▶ _EXERCISE DETAILS_:
Output exactly the lines below, starting with the line that has "22 meV atom⁻¹" and going on through the line that has "When AgIrS2 (P21/m)", both included, and no other lines.
::::::
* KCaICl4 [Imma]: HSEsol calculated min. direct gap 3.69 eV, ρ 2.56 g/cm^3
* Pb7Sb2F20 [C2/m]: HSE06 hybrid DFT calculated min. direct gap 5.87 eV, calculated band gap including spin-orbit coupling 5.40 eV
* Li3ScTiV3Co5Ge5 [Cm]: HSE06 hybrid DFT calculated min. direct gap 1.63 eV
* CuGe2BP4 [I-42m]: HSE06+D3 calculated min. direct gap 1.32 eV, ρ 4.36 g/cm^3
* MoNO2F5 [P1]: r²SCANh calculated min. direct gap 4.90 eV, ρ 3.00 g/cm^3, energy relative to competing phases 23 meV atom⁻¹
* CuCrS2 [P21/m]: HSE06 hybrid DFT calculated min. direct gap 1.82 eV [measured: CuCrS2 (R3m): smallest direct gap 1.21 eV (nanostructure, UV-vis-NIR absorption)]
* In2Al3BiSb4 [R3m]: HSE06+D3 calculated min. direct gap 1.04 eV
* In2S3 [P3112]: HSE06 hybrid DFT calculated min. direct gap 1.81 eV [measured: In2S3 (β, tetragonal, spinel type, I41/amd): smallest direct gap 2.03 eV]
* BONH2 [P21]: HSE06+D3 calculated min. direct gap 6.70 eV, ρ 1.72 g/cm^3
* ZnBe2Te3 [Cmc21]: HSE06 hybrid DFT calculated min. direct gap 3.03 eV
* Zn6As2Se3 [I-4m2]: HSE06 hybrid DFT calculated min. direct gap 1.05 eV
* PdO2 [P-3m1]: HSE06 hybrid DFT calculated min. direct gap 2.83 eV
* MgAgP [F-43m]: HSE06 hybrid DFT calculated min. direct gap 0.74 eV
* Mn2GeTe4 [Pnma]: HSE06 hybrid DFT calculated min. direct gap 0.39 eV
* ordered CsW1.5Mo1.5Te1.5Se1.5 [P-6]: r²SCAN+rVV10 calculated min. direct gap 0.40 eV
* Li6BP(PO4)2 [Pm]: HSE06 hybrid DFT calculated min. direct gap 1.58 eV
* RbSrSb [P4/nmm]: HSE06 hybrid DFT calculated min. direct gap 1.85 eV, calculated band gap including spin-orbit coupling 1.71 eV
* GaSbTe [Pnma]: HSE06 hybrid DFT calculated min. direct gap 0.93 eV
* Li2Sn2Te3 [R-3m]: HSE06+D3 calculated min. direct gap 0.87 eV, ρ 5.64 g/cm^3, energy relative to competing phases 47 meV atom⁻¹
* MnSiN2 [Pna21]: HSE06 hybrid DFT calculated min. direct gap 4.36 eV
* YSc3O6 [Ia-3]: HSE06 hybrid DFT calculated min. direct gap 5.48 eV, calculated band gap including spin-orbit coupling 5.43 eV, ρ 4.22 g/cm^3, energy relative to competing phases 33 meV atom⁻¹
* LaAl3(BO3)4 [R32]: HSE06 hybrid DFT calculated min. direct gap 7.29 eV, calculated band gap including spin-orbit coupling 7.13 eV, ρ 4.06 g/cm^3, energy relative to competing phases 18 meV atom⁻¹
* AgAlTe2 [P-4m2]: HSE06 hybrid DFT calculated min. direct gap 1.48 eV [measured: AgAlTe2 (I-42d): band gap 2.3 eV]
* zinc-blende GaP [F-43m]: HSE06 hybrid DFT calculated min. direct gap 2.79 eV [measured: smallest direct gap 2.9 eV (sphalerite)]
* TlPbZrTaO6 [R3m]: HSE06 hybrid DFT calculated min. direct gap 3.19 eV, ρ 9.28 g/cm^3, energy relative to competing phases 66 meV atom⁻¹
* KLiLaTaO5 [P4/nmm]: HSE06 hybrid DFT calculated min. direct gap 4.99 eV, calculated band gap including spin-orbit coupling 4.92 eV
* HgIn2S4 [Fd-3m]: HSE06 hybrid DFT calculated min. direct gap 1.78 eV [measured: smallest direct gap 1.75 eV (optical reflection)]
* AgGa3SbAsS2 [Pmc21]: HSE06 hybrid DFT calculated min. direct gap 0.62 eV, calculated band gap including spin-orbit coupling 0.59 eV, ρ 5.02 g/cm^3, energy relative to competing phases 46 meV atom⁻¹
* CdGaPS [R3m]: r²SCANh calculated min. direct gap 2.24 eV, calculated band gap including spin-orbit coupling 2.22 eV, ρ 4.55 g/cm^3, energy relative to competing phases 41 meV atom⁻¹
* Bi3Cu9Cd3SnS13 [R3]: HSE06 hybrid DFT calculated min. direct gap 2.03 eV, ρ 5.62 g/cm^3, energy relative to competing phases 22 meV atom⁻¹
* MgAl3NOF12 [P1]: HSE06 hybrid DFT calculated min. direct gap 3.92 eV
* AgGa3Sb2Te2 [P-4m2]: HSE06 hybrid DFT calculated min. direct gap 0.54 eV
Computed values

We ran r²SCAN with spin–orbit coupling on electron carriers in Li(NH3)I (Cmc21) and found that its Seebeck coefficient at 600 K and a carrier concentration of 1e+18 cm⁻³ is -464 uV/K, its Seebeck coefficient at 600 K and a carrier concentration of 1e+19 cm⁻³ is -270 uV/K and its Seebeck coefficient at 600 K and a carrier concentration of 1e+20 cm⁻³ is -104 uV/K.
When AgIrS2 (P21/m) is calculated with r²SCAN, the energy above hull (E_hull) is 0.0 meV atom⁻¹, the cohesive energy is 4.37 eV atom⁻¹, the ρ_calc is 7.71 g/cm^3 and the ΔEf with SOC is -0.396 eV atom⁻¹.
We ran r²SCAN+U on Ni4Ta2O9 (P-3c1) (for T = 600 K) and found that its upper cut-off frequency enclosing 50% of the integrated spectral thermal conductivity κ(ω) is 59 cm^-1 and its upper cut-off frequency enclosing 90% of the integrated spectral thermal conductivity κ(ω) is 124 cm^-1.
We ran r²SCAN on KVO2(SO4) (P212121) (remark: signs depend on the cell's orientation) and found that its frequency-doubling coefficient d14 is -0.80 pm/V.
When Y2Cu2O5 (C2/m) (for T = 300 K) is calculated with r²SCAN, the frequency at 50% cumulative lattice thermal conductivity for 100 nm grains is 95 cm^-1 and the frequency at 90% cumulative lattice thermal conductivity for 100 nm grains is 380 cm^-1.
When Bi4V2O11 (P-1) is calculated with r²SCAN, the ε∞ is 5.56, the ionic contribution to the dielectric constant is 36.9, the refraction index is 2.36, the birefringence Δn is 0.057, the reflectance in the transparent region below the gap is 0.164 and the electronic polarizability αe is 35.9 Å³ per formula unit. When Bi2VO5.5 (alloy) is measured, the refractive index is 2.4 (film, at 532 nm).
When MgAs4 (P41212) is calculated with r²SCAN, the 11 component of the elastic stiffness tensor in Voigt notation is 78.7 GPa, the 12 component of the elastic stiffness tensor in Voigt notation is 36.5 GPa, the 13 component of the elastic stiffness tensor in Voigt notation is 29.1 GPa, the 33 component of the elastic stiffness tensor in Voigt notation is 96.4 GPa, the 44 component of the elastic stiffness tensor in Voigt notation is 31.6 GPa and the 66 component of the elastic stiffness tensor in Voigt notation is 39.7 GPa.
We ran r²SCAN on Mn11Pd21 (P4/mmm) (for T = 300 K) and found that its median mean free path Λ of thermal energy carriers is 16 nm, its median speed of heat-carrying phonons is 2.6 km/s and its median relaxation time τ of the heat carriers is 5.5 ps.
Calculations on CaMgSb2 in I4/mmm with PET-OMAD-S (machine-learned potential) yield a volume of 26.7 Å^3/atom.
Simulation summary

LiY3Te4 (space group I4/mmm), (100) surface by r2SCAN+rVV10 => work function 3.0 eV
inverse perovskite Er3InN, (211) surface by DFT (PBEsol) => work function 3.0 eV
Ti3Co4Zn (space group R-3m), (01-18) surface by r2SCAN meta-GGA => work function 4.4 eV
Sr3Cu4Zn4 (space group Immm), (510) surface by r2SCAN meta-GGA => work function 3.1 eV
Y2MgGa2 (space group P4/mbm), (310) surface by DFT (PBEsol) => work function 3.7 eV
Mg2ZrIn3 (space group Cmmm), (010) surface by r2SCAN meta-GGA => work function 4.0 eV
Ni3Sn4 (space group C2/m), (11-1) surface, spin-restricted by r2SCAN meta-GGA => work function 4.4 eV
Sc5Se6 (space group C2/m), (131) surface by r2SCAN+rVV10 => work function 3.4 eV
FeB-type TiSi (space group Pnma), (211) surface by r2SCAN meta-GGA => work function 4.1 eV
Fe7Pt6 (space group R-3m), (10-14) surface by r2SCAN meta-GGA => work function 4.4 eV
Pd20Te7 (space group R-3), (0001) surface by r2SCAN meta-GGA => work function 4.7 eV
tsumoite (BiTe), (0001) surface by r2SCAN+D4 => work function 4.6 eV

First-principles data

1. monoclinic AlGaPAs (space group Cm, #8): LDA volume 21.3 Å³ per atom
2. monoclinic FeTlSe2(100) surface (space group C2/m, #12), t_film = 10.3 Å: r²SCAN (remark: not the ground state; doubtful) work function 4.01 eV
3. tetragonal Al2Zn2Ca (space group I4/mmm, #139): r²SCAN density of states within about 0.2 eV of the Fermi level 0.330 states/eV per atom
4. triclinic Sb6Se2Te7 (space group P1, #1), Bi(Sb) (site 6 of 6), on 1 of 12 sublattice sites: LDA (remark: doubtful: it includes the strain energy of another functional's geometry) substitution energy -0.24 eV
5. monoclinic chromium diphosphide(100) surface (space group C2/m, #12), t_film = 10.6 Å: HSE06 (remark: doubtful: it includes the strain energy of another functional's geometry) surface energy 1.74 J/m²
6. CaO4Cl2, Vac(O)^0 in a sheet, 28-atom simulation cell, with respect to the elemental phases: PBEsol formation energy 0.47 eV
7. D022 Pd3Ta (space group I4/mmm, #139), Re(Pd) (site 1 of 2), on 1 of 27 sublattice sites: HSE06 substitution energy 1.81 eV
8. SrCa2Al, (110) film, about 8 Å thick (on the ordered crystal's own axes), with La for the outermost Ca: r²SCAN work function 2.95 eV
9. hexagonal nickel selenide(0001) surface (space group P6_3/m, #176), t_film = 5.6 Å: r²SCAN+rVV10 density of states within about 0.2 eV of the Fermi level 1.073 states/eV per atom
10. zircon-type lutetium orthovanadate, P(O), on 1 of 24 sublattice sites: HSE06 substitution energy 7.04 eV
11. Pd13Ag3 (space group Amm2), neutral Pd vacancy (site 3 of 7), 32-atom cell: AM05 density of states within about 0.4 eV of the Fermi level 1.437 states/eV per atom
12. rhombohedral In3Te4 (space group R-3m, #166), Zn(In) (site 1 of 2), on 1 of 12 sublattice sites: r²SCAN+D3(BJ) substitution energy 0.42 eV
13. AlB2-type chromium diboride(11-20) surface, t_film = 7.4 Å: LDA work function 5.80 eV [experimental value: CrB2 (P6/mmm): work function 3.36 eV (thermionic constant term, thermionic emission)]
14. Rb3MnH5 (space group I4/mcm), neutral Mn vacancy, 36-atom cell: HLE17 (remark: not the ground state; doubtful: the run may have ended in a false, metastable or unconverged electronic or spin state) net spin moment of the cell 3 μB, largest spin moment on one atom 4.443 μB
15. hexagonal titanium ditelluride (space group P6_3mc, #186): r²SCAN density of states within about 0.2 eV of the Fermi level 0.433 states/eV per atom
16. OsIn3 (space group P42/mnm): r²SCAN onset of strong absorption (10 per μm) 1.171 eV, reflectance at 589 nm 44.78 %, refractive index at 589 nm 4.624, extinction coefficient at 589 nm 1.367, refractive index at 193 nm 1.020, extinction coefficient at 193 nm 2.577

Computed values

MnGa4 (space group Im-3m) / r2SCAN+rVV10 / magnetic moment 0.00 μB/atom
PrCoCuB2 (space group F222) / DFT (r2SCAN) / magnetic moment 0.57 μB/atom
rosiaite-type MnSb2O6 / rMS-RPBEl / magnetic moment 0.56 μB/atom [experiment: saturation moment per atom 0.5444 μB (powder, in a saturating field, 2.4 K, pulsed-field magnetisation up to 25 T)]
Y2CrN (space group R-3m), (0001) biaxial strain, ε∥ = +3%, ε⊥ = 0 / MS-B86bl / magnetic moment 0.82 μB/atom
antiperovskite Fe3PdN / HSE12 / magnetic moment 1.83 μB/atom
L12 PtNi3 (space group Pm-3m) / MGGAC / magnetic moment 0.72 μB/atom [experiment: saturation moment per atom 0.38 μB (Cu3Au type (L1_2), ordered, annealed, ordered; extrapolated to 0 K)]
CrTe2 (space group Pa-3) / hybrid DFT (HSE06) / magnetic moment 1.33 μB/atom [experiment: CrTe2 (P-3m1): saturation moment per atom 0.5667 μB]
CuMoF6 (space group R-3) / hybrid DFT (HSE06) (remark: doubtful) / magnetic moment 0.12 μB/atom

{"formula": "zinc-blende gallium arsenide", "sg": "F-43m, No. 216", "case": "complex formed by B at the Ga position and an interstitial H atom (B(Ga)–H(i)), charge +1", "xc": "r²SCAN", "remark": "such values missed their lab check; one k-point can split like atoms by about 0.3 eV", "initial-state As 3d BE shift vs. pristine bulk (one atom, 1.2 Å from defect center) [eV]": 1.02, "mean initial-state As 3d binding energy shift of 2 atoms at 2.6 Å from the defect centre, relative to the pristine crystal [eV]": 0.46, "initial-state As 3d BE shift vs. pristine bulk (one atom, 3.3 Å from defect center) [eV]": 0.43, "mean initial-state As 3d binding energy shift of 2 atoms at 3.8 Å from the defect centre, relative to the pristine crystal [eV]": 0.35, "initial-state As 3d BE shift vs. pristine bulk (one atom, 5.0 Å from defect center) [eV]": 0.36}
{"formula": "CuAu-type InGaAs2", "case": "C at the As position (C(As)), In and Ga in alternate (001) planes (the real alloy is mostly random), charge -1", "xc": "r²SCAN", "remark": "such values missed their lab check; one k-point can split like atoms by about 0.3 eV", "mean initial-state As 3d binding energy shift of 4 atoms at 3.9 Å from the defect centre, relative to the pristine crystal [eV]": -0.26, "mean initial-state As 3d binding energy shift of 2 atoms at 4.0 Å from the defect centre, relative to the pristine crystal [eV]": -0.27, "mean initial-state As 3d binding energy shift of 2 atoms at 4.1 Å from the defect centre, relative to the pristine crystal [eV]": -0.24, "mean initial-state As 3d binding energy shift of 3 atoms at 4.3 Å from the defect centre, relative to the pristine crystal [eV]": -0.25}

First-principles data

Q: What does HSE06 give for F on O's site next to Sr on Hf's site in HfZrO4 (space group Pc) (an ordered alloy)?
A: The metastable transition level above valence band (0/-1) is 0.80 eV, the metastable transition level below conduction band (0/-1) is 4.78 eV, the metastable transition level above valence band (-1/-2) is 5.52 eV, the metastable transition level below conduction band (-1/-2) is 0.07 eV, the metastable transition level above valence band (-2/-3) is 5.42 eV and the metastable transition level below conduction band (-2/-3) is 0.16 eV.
::::::
▶ _ANSWER SPACE_:
* Bi3Cu9Cd3SnS13 [R3]: HSE06 hybrid DFT calculated min. direct gap 2.03 eV, ρ 5.62 g/cm^3, energy relative to competing phases 22 meV atom⁻¹
* MgAl3NOF12 [P1]: HSE06 hybrid DFT calculated min. direct gap 3.92 eV
* AgGa3Sb2Te2 [P-4m2]: HSE06 hybrid DFT calculated min. direct gap 0.54 eV
Computed values

We ran r²SCAN with spin–orbit coupling on electron carriers in Li(NH3)I (Cmc21) and found that its Seebeck coefficient at 600 K and a carrier concentration of 1e+18 cm⁻³ is -464 uV/K, its Seebeck coefficient at 600 K and a carrier concentration of 1e+19 cm⁻³ is -270 uV/K and its Seebeck coefficient at 600 K and a carrier concentration of 1e+20 cm⁻³ is -104 uV/K.
When AgIrS2 (P21/m) is calculated with r²SCAN, the energy above hull (E_hull) is 0.0 meV atom⁻¹, the cohesive energy is 4.37 eV atom⁻¹, the ρ_calc is 7.71 g/cm^3 and the ΔEf with SOC is -0.396 eV atom⁻¹.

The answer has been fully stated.